Without much fanfare, Kyle Gann ties a little ribbon this morning around his remarkable career as the new-music critic for the Village Voice. Nineteen years' worth of virtuoso arguing, reporting, explaining and barely metaphorical fisticuffs — all the things a great critic is supposed to do — have come to an end, and even though Kyle sounds reasonably resigned, even serene, about it, I'm not. I'm sad and pissed off.
Not, I have to add a little sheepishly, that I'd been a regular reader of the column in years. When I moved to California from New York in 1983, I kept up a subscription to the Voice for a while, in the same way you might sublet a rent-controlled apartment: on the theory that it was only a matter of time before I headed back East where I belonged. Just around the time I realized that wasn't going to happen — at least not in the foreseeable future — Kyle started writing for the Voice, and I was on the hook for several more years of renewals. But eventually I had to cut the ties.
It's impossible to overstate the impact those reviews had on me, though. There was, first of all, the amazing erudition on display — the sense, which has only grown keener in the decades since, that Kyle had heard and analyzed and deeply understood every piece of music written over the past 50 years and more. There was the bare-knuckled truculence over musical politics, and the muscular-lyrical prose style that went with it (no surprise that Ives is his favorite composer). And there was the incredible urgency of those columns — the conviction that all of this mattered very deeply — which grew out of Kyle's double role as a musical practitioner and critic.

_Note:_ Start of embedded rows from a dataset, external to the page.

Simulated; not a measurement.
{"formula": "K2BaNpS4", "space_group": "P2/m", "property": "refractive index and optical absorption", "method": {"name": "r²SCAN+rVV10 by independent particles, moved to HSE06's gap, without excitons, local fields, phonons or spin–orbit coupling", "program": "dft", "known_error": "We have no test on magnets, and in our tests on 54 other crystals with direct gaps over 1.2 eV, it missed the refractive index measured below the gap by 3% on average."}, "notes": ["Spin–orbit coupling, which is left out, splits a partly filled f shell, and may change the gap and this spectrum markedly.", "The onsets share the error of HSE06's gap. We have no test on such magnets, and in our tests on four magnetic dioxides of actinides HSE06 missed the measured gap by 0.3 eV on average.", "Coordinates of k are in the reciprocal axes of the conventional cell.", "The remaining notes are on the crystal's structure and ground state.", "A partly filled 5f shell has several states in r²SCAN, and a calculation can end in one that is up to 0.1 eV per atom above the lowest, with another gap and another ranking of the magnetic orders.", "The ground state's moments on neptunium are the spins alone, without the orbital moments that spin–orbit coupling brings. The real moments on neptunium, and their order, may be quite different, or they may vanish.", "r²SCAN puts the filled 5f levels of neptunium too high and the empty ones too low, so the real gap may be much wider than r²SCAN's.", "r²SCAN+rVV10 can choose the wrong magnetic order, or give one to a crystal that really has none."], "caution": "Some of these results are doubtful; see the notes after them.", "structure": {"cell": {"a": 7.623, "b": 4.238, "c": 7.6, "beta": 108.77}, "sites": [["K", "1a", 0, 0, 0], ["K", "1e", 0.5, 0.5, 0], ["Ba", "1f", 0, 0.5, 0.5], ["Np", "1g", 0.5, 0, 0.5], ["S", "2m", 0.2806, 0, 0.7118], ["S", "2n", 0.291, 0.5, 0.2946]], "relaxed_in": "r²SCAN+rVV10", "starting_structure": "a calculated one from the Alexandria database"}, "values": {"refractive_index_at_long_wavelengths": 2.09, "electronic_permittivity": 4.38, "refractive_index_at_589_nm": 2.2, "refractive_index_at_589_nm_by_polarisation": {"at 35° from c": 2.05, "along b": 2.26, "at 17° from a": 2.28}, "birefringence_at_long_wavelengths": 0.174, "birefringence_at_589_nm": 0.23, "abbe_number": null, "onset_of_direct_absorption_at_1_per_μm_eV": 2.56, "onset_above_band_gap_eV": 0.36, "onset_of_direct_absorption_at_10_per_μm_eV": 3.2, "direct_absorption_at_589_nm_per_μm": 0, "efficiency_of_an_ideal_solar_cell_0.5_μm_thick_by_direct_absorption_percent": 8.2}, "ground_state": {"method": "r²SCAN+rVV10", "program": "dft", "energy_above_hull_meV_per_atom": 55, "magnetic_order": "ferromagnetic", "kind_of_order_is_decided_in_this_method": false}, "notes_on_the_results": {"notes": ["Every transition is moved up by 1.55 eV, which makes the least direct gap 2.50 eV, as in HSE06. The band gap in HSE06 is 2.20 eV, and without phonons nothing is absorbed between the two.", "The transition across r²SCAN+rVV10's least direct gap, at the zone-boundary point k = (0.5, 0.5, 0), is forbidden or nearly so: its Kane energy 2|p|²/m is under 0.01 eV. The first transition at that point whose mean Kane energy is 1 eV or more lies 1.85 eV higher.", "Some polarisation reaches 1 per μm at 2.54 eV, and at 3.03 eV all of them do, a spread of 0.49 eV. The first polarisation lies at 10° from a and the last at 22° from c, 39° apart. In between, the strongest absorption falls back to 1.7 per μm, at 2.78 eV.", "Up to 10 eV, the mean ε₂, smoothed by 0.1 eV, has peaks of 1.7 at 3.3 eV, 4.1 at 5.8 eV and 5.6 at 9.3 eV.", "The mean index rises by 0.1563 from 656 to 486 nm, for an Abbe number of 7.7, which doesn't count, since the crystal absorbs at or near those wavelengths.", "Sunlight (AM1.5G) offers 10.6 mA/cm² above the band gap of 2.20 eV, of which a film 500 nm thick on a mirror, with no reflection at its front, absorbs 4.8 by direct transitions. With only the radiative loss of a perfect absorber with that gap, a film's efficiency would be 8.2%. That is as uncertain as the absorption near the edge.", "The shift exceeds the gap that it corrects, so the strength of the absorption near the edge is uncertain. Where that absorption is strong, the index is uncertain too, even at long wavelengths. In a magnet one shift for all transitions is crude, and those within an ion's own shell, which colour many such crystals, are missing. With Np, spin–orbit coupling could lower the edge by anything from almost nothing to about 1.2 eV, and no value from this spectrum is corrected for that. If p, d or f levels of Np form a band edge, spin–orbit coupling mixes them, which can brighten a weak or forbidden transition, though not one that parity forbids, and can shrink the spread between polarisations. r²SCAN+rVV10 misplaces the f levels of Np, so the transitions from or to them are unreliable.", "The remaining notes are on the crystal's structure and ground state.", "The magnetic order is undecided, since the lowest states are too close to rank with confidence."]}, "run_times": {"this_property": ["HSE06 single point with band energies, 2 runs (8 atoms, 45 k-points, bands at 9 k-points, spin-polarised): 3.9 to 4.5 min each on 16 vCPUs (Intel Xeon).", "PBEsol+U single point, 2 runs (8 atoms, 12 k-points, spin-polarised): 7 to 11 s each on 4 vCPUs (Intel Xeon).", "PBEsol+U search for the lowest filling of the orbitals (8 atoms, 12 k-points, spin-polarised, light settings): 43 s on 4 vCPUs (Intel Xeon).", "r²SCAN+rVV10 single point with independent-particle optics, 2 runs (8 atoms, 200 k-points, spin-polarised): 68 s (1 k-point for the optics, 31 empty bands) and 5.1 min (59 empty bands, k·p interpolation between the k-points) on 16 vCPUs (Intel Xeon).", "Together these used 4.0 vCPU-hours."]}}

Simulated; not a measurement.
{"formula": "Ba2In2O5", "space_group": "Ima2", "property": "lattice thermal conductivity", "of": {"temperature_K": 600}, "method": {"name": "the phonons' Boltzmann equation with three-phonon, four-phonon and isotope scattering, and wave-like tunnelling between branches, on forces from r²SCAN", "program": "The DFT code, phono3py 4.13 and FourPhonon 1.3, with our own scripts for the force constants", "known_error": "In our test of r²SCAN near 300 K on 7 crystals with such strongly damped phonons, it was typically a factor of 1.4 from the measured value, and mostly too low."}, "notes": ["The crystal is taken as perfectly ordered, and any mixing of its elements on one kind of site, as in a solid solution, would usually lower the conductivity, and greatly if their masses differ widely.", "The conductivity is a mean over directions, for the perfect lattice as it is at 0 K, whether or not that survives to this temperature.", "The force constants were fitted to the forces in 78 randomly displaced supercells, with Born charges found by perturbation theory with r²SCAN.", "The strongest bonds set the cubic forces' share, which says little of a loosely held atom.", "The carriers' medians are weighted by the heat that each mode carries, and that of the free path needn't be the product of the other two. These medians follow whichever modes still carry the heat, so more scattering can raise them.", "Branches are counted from the lowest at each wavevector.", "The phonons' mesh has 378 wavevectors, and a listed mode's share of the heat is that of all its equivalent wavevectors together. The modes nearest Γ also stand for the longer waves that the mesh misses, so their shares, and those of the lowest frequencies, depend on the mesh.", "Tunnelling between branches is in the conductivity, and is left out of the shares of the heat and of the medians. Tunnelling isn't calculated again for any figure in grains, with one isotope or without four-phonon scattering.", "The grains' walls are taken to scatter every phonon.", "Wavevectors q are in the reciprocal axes of the conventional cell.", "The remaining notes are on the crystal's structure and ground state.", "The gap of an oxide of Zn, Cd, In or tetravalent Sn in r²SCAN is often half the real one."], "caution": "Some of these results are doubtful; see the notes after them.", "structure": {"cell": {"a": 16.709, "b": 6.135, "c": 5.983}, "sites": [["Ba", "8c", 0.1089, 0.0153, 0], ["In", "4a", 0, 0, 0.4952], ["In", "4b", 0.25, 0.5633, 0.0263], ["O", "4b", 0.25, 0.6332, 0.3687], ["O", "8c", 0.0081, 0.7459, 0.2488], ["O", "8c", 0.1371, 0.0537, 0.4742]], "relaxed_in": "r²SCAN", "starting_structure": "a calculated one from the Materials Project"}, "values": {"conductivity_W_per_m_K": 1.6, "conductivity_by_axis_W_per_m_K": {"a": 1.6, "b": 1.5, "c": 1.6}, "isotopically_pure_conductivity_W_per_m_K": 1.6, "conductivity_in_100_nm_grains_W_per_m_K": 1.3, "lattice_thermal_diffusivity_mm2_per_s": 0.67, "isochoric_heat_capacity_MJ_per_m3_K": 2.33, "heat_carriers": {"median_free_path_nm": 18, "median_speed_km_per_s": 2.4, "median_lifetime_ps": 7.0, "percent_of_heat_capacity_that_carries_half_the_heat": 0.42}, "frequency_below_which_heat_is_carried_cm-1": {"50%": 42, "90%": 197}, "percent_of_heat_by_frequency_cm-1": {"0 to 50": 63, "50 to 100": 20, "100 to 150": 5, "150 to 200": 3, "200 to 250": 2, "250 to 300": 1, "300 to 350": 1, "350 to 400": 1, "over 400": 4}, "percent_of_heat_by_branch": {"1": 21, "2": 32, "3": 24, "4": 1, "5": 1, "6": 1, "7 to 54": 20}, "modes_that_carry_the_most_heat": [{"branch": 2, "at": "q = (0, 0, 1/9)", "equivalent_wavevectors": 2, "frequency_cm-1": 16, "speed_km_per_s": 2.5, "lifetime_ps": 61, "percent_of_heat": 3.9}, {"branch": 1, "at": "q = (1/3, 0, 0)", "equivalent_wavevectors": 2, "frequency_cm-1": 17, "speed_km_per_s": 2.5, "lifetime_ps": 46, "percent_of_heat": 3.3}, {"branch": 2, "at": "q = (1/3, 1/7, 1/9)", "equivalent_wavevectors": 8, "frequency_cm-1": 31, "speed_km_per_s": 2.5, "lifetime_ps": 14, "percent_of_heat": 3.3}, {"branch": 3, "at": "q = (1/3, 0, 1/9)", "equivalent_wavevectors": 4, "frequency_cm-1": 45, "speed_km_per_s": 4.6, "lifetime_ps": 7.9, "percent_of_heat": 3.3}, {"branch": 3, "at": "q = (1/3, 1/7, 0)", "equivalent_wavevectors": 4, "frequency_cm-1": 51, "speed_km_per_s": 4.5, "lifetime_ps": 7.2, "percent_of_heat": 3.1}, {"branch": 3, "at": "q = (0, 0, 1/9)", "equivalent_wavevectors": 2, "frequency_cm-1": 31, "speed_km_per_s": 4.8, "lifetime_ps": 12, "percent_of_heat": 3.0}, {"branch": 3, "at": "q = (0, 1/7, 0)", "equivalent_wavevectors": 2, "frequency_cm-1": 37, "speed_km_per_s": 4.3, "lifetime_ps": 11, "percent_of_heat": 2.9}, {"branch": 2, "at": "q = (1/3, 0, 0)", "equivalent_wavevectors": 2, "frequency_cm-1": 18, "speed_km_per_s": 2.7, "lifetime_ps": 33, "percent_of_heat": 2.8}], "heat_capacity_weighted_anharmonic_linewidth_percent_of_frequency": 7.5, "cubic_forces_at_classical_thermal_displacements_percent_of_harmonic": 28, "four_phonon_percent_of_heat_carrying_phonons_scattering": 14, "tunnelling_percent_of_conductivity": 30}, "ground_state": {"method": "r²SCAN", "program": "dft", "energy_above_hull_meV_per_atom": 1, "magnetic_order": "none"}, "notes_on_the_results": {"notes": ["The conductivity would be 12% higher without four-phonon scattering, and unchanged in the relaxation-time approximation.", "Our own correction for the longest sound waves, which phono3py's mesh samples poorly, gives 13% of the conductivity.", "At 600 K its phonons are strongly damped. Heat then also shifts their frequencies, which is left out, and can change the value by a third or more.", "A separate calculation of its harmonic spectrum, by frozen waves, found no imaginary mode at its own wavevectors.", "The remaining notes are on the crystal's structure and ground state.", "Learned potentials relaxed some other structures of this formula and put them higher, and DFT didn't calculate them, so one may still be lower."]}, "run_times": {"this_property": ["Drawing of randomly displaced supercells: 2 s on 4 vCPUs (AMD EPYC).", "r²SCAN single point, 82 runs: from 7 s (54 atoms, 2×2×2 k-mesh) to 34 s (90 atoms, 12 k-points) on 16 vCPUs (AMD EPYC), summing to 20 min.", "r²SCAN DFPT permittivity and Born charges with their ground state (18 atoms, 72 k-points, 72-point k-mesh for the density and further k-points of its own for the field's response): 63 s on 16 vCPUs (AMD EPYC).", "phono3py and FourPhonon, phonon Boltzmann transport with three-phonon scattering and randomly sampled four-phonon processes, after a fit of force constants to given forces (18 atoms, 378 three-phonon q-points): 3.6 min on 16 vCPUs (Intel Xeon).", "Together these used 6.5 vCPU-hours."]}}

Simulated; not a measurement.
{"material": "an amorphous solid of 80.0% TeO₂, 10.0% Li₂O, 10.0% Nb₂O₅ by moles", "nominal_atomic_percent": {"Li": 5.88, "Nb": 5.88, "O": 64.71, "Te": 23.53}, "how_its_cells_were_made": "The learned potential PET-MAD-S 1.6 cooled 6 melts of about 102 atoms (starting temperature 3500 to 3700 K) at 96 to 100 K/ps, with its pressure corrected to DFT's, to 45% of their starting temperature, and then to 300 K in a few ps. VASP, in r²SCAN+rVV10 without spin, then relaxed each glass's atoms and volume at 0 K. Springs kept the hot anions from pairing. So fast a quench leaves more disorder than a real glass has, and the composition may really crystallise or unmix.", "cells": 6, "density": {"method": "The volume that VASP's r²SCAN+rVV10 gave after the learned potential's quench.", "known_error": "It was 4% from the measured density (root mean square) in 45 oxide glasses and dense films.", "g_per_cm3": 5.05}, "thermal_conductivity": {"method": "Calculated by the harmonic theory of Allen and Feldman, in r²SCAN+rVV10 without spin, by our plane-wave PAW DFT code. That relaxed each cell's atoms again at its volume, to 0.003 eV/Å, and found its force constants by perturbation theory, at 500 eV and Γ. They were interpolated to 4×4×4 wavevectors, with the long-ranged forces of the Born charges. A mode's diffusivity sums its couplings to the others by the heat flux, and we gave that sum's delta function a Gaussian's standard deviation of 0.93 to 0.98 meV, which is four spacings of the lower half of the modes. The modes have Bose–Einstein statistics, and the structure is frozen at every temperature. Anharmonicity, the long free paths of sound waves, any electrons' heat and a film's interfaces are left out.", "known_error": "It usually reads low, and it failed its check on films. For about 55 bulk oxide glasses at room temperature, it gave a median 0.8 of the measured value, and 0.65 to 1.1 for eight in ten. About a quarter of those were measured as diffusivities, which we multiplied by our own heat capacities. For 19 oxide and nitride films the median was 0.8 too, but that range was 0.5 to 1.6, and it predicted the changes between one laboratory's films no better than assuming none. In–Zn and In–Ga–Zn oxides read 0.45 to 0.75, and no oxide of Hf or Zr could be checked. Other temperatures are nearly unchecked, and the cold values can be much lower still, as Si₃N₄'s was at 100 K.", "numerical_tests": "In tests on three to fourteen oxide cells each, other k-points, a higher cutoff or HSE06 moved the value at 300 K by under 2%. Twice the atoms moved Al₂O₃'s by 2%, and SiO₂'s by −1 ± 8%. VASP's force constants, with our own sum, agreed within 3% in two cells.", "cautions": ["Some of these results are doubtful; see the notes after them."], "at_300_k_w_per_m_k": 0.535, "its_standard_error_over_the_cells": 0.01, "by_cell_at_300_k_w_per_m_k": {"1": 0.557, "2": 0.575, "3": 0.506, "4": 0.506, "5": 0.531, "6": 0.537}, "thermal_diffusivity_at_300_k_mm2_per_s": 0.255, "by_temperature_w_per_m_k": {"100 K": 0.299, "150 K": 0.39, "200 K": 0.455, "250 K": 0.502, "300 K": 0.535, "400 K": 0.579, "500 K": 0.603, "600 K": 0.618}, "notes_on_the_results": {"cautions": ["In cells 1 and 4, some interpolated modes away from Γ are imaginary, and are left out."]}}, "minimum_thermal_conductivity": {"method": "Cahill and Pohl's formula, for comparison, with the speeds of sound from Voigt's averages of VASP's r²SCAN+rVV10 elastic constants. For those a learned potential proposed how the ions follow a strain.", "known_error": "For about 75 oxides and nitrides, the value at 300 K was a median 1.0 times the measured one, and 0.7 to 1.6 for eight in ten. Such cells' Young's moduli average about a fifth under the measured ones, so the speeds are probably a tenth low.", "longitudinal_and_transverse_speeds_km_per_s": [3.34, 1.94], "at_300_k_w_per_m_k": 0.62, "at_high_temperature_w_per_m_k": 0.65}, "thermodynamics": {"method": "Our harmonic sums over the same r²SCAN+rVV10 modes of our DFT code, at constant volume.", "known_error": "They weren't checked against measurements. They leave out anharmonicity, expansion, the glass transition and the configurational entropy.", "heat_capacity_j_per_g_k": {"100 K": 0.196, "150 K": 0.277, "200 K": 0.338, "250 K": 0.383, "300 K": 0.417, "400 K": 0.46, "500 K": 0.484, "600 K": 0.499}, "vibrational_entropy_at_300_k_j_per_k_and_mole_of_atoms": 22.8, "zero_point_energy_mev_per_atom": 64.3}, "vibrations": {"method": "Our sums over the same harmonic r²SCAN+rVV10 modes and Allen–Feldman diffusivities of our DFT code, with the cells pooled. A participation ratio is 1 where all atoms share a mode's energy equally.", "known_error": "They weren't checked against measurements. In four cells of various glasses, VASP's wavenumbers agreed within about 5 cm⁻¹ (root mean square). So small a cell describes the lowest band poorly, and overstates a localised mode's participation ratio.", "columns": ["per cent of the modes", "their mean diffusivity in mm²/s", "per cent of the conductivity at 300 K", "their mean participation ratio at Γ", "per cent of the infrared intensity at Γ, by the Born charges of every cell"], "by_wavenumber_per_cm": {"0 to 50": [4.3, 0.539, 11.8, 0.26, 0.6], "50 to 100": [10.2, 0.349, 17.9, 0.28, 1.7], "100 to 150": [9.5, 0.258, 12.1, 0.35, 2.8], "150 to 200": [9.5, 0.232, 10.6, 0.39, 4.7], "200 to 250": [8.7, 0.242, 9.7, 0.38, 6.2], "250 to 300": [8.3, 0.234, 8.5, 0.35, 7.7], "300 to 350": [7.6, 0.232, 7.3, 0.33, 8.7], "350 to 400": [6.5, 0.199, 5.1, 0.27, 7.8], "400 to 450": [5.5, 0.179, 3.6, 0.22, 6.3], "450 to 500": [5.1, 0.135, 2.3, 0.14, 5.7], "500 to 550": [3.5, 0.123, 1.3, 0.12, 6.1], "550 to 600": [3.5, 0.182, 1.8, 0.16, 12.0], "600 to 650": [4.0, 0.241, 2.4, 0.17, 11.1], "650 to 700": [3.5, 0.274, 2.2, 0.2, 8.4], "700 to 750": [3.1, 0.264, 1.6, 0.18, 4.1], "750 to 800": [3.5, 0.196, 1.2, 0.14, 2.9], "800 to 850": [2.1, 0.132, 0.4, 0.1, 1.7], "850 to 900": [1.4, 0.055, 0.1, 0.05, 1.0], "900 to 950": [0.4, 0.034, 0.0, 0.03, 0.6], "950 to 1000": [0.1, 0.009, 0.0, 0.01, 0.1]}}, "dielectric_response": {"method": "Perturbation theory in r²SCAN+rVV10 by our DFT code, on a shifted 2×2×2 mesh, with the ions' part from the harmonic modes at Γ. One soft mode can dominate that part in a cell, so these are medians over every cell.", "known_error": "These weren't themselves checked against measurements. In 356 oxide cells both constants were a median 2% above those of a method in VASP, whose static constant erred by about 25% against measured oxides. That one was 1.6 to 1.8 times too high for five of nine films with much La or Zr, and only 0.4 to 0.6 of the four highest measured constants, those of Nb₂O₅, SrTa₂O₆, LaLuO₃ and a bismuth borate.", "electronic_dielectric_constant": 4.35, "static_dielectric_constant": 24.8, "mean_born_charges_e": {"Li": 1.17, "Nb": 5.94, "O": -2.19, "Te": 4.24}}, "run_times": ["r²SCAN+rVV10 relaxation, perturbation theory with a field and Allen–Feldman sums in our DFT code, 6 runs (102 atoms): 671 to 785 s each on 16 vCPUs (AMD EPYC)."]}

In theory I have grave doubts about that combination, and the various conflicts of interest that result. But with Kyle, I've never been able to resist it in practice. He's too damn good.
You can get a taste of those reviews in the recent collection Music Downtown, which I've been nibbling at compulsively. And of course Kyle's blog continues to be a source for Gannian prose. But there's something irreplaceable and unique about the flavor of a regular newspaper column, which neither a greatest-hits collection nor the intermittent postings on a blog can supplant. It's a shame.